**Exercise prompt**. Restate word for word the lines of the records below, starting at the line that contains "When Sn substituting" and ending at the line that contains "When a (110)", with both of those lines included and nothing else.

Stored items
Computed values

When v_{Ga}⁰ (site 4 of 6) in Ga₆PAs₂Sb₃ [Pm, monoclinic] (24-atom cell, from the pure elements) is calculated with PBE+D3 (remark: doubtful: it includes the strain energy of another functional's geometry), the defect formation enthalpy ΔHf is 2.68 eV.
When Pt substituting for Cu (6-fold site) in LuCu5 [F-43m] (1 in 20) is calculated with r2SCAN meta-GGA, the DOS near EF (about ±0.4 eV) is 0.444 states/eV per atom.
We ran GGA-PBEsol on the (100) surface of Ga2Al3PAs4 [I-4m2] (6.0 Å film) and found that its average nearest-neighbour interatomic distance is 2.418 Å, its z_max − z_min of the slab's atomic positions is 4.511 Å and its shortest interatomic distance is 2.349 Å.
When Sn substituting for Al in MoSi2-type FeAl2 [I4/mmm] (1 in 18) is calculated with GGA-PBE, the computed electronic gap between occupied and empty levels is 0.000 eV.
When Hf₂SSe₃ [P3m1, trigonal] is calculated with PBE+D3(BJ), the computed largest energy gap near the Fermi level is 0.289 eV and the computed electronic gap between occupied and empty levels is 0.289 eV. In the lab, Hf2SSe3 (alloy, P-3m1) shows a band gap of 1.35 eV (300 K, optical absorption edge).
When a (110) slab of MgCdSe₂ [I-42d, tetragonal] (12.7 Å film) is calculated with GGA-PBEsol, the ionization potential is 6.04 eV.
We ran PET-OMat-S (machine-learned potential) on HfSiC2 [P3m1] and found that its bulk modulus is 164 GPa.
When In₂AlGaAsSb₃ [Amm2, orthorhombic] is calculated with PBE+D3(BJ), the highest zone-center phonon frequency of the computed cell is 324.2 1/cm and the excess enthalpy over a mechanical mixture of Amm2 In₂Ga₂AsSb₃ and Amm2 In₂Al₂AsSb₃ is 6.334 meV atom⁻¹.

**Response to this task**.
When Sn substituting for Al in MoSi2-type FeAl2 [I4/mmm] (1 in 18) is calculated with GGA-PBE, the computed electronic gap between occupied and empty levels is 0.000 eV.
When Hf₂SSe₃ [P3m1, trigonal] is calculated with PBE+D3(BJ), the computed largest energy gap near the Fermi level is 0.289 eV and the computed electronic gap between occupied and empty levels is 0.289 eV. In the lab, Hf2SSe3 (alloy, P-3m1) shows a band gap of 1.35 eV (300 K, optical absorption edge).
When a (110) slab of MgCdSe₂ [I-42d, tetragonal] (12.7 Å film) is calculated with GGA-PBEsol, the ionization potential is 6.04 eV.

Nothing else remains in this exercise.